Task brief: Everything from the line holding "DFT results" to the end of the data must be reproduced exactly; include both boundary lines and nothing else.

Source data:

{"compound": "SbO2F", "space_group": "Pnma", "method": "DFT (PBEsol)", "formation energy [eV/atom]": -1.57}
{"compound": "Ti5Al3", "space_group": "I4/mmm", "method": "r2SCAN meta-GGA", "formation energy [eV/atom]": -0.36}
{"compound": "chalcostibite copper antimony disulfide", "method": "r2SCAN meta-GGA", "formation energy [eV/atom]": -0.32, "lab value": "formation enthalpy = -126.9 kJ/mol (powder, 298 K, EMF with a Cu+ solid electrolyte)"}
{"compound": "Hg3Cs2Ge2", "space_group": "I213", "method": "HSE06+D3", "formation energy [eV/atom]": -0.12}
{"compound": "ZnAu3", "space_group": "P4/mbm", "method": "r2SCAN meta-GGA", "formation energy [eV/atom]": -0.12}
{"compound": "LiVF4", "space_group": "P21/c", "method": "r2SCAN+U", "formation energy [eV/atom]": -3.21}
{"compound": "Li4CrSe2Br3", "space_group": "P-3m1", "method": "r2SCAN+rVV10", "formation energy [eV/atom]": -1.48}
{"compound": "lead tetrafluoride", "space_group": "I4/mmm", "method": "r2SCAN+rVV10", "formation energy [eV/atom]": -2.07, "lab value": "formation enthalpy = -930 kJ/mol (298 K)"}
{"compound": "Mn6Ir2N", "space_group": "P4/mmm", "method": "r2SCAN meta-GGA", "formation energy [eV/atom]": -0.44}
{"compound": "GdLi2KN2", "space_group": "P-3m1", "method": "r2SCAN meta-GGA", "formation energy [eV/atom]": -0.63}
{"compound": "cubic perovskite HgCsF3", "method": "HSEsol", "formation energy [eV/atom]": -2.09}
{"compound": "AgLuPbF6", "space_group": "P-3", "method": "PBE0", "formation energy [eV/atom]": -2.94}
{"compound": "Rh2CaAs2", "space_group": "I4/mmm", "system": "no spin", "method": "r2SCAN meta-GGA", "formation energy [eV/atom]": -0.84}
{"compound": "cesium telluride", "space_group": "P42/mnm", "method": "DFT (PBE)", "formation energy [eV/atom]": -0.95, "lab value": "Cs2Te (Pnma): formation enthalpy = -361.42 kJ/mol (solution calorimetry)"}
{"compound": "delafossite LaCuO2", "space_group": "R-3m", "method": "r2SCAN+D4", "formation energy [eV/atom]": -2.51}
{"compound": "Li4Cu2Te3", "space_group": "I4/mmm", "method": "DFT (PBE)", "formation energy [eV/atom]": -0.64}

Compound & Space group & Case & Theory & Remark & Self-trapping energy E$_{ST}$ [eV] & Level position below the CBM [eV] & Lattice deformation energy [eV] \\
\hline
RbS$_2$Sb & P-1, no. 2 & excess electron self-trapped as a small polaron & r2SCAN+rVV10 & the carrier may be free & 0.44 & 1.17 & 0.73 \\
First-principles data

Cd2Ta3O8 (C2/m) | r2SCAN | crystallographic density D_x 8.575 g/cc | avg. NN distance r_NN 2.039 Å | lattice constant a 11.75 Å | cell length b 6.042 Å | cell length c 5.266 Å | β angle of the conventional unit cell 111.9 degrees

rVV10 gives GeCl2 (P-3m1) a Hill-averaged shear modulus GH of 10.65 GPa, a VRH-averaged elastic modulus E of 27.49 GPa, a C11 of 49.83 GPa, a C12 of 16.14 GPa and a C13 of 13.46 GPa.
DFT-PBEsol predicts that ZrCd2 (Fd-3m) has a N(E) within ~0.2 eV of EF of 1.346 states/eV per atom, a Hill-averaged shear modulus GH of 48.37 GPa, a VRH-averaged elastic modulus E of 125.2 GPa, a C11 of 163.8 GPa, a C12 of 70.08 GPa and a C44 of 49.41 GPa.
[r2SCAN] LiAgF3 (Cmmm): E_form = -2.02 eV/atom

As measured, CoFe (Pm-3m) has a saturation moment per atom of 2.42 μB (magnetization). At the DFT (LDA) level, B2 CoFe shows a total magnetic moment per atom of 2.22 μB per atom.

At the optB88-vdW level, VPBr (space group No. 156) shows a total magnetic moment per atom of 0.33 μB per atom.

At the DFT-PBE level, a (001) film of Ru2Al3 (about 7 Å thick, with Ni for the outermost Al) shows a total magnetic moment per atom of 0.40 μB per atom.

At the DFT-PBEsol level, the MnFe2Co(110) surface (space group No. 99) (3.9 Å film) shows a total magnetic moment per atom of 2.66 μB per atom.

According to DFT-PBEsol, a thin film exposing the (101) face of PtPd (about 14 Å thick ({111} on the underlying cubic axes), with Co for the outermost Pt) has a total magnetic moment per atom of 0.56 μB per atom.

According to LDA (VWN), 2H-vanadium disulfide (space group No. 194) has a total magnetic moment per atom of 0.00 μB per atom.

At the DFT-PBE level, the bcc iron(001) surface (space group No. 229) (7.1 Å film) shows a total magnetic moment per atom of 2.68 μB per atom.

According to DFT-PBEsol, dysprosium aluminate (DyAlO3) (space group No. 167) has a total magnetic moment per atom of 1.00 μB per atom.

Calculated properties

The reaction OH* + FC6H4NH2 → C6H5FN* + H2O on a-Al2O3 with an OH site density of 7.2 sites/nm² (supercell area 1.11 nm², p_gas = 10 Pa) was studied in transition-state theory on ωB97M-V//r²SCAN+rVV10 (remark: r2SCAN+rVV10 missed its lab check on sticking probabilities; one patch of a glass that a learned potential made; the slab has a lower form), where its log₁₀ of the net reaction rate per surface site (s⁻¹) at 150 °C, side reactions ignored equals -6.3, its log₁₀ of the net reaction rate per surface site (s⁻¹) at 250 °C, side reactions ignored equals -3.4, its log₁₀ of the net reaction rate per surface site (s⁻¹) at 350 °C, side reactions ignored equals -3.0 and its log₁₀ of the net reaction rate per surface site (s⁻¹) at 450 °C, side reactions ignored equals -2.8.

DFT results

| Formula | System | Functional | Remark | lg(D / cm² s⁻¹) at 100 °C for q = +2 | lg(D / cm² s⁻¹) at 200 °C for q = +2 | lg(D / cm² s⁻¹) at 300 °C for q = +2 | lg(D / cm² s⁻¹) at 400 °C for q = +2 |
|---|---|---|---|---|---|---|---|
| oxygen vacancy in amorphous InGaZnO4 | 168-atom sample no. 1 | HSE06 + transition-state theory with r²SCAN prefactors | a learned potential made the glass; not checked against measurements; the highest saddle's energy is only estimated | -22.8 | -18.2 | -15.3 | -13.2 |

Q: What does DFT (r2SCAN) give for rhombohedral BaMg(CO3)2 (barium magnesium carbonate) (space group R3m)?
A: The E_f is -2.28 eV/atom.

The completed task:
DFT results

| Formula | System | Functional | Remark | lg(D / cm² s⁻¹) at 100 °C for q = +2 | lg(D / cm² s⁻¹) at 200 °C for q = +2 | lg(D / cm² s⁻¹) at 300 °C for q = +2 | lg(D / cm² s⁻¹) at 400 °C for q = +2 |
|---|---|---|---|---|---|---|---|
| oxygen vacancy in amorphous InGaZnO4 | 168-atom sample no. 1 | HSE06 + transition-state theory with r²SCAN prefactors | a learned potential made the glass; not checked against measurements; the highest saddle's energy is only estimated | -22.8 | -18.2 | -15.3 | -13.2 |

Q: What does DFT (r2SCAN) give for rhombohedral BaMg(CO3)2 (barium magnesium carbonate) (space group R3m)?
A: The E_f is -2.28 eV/atom.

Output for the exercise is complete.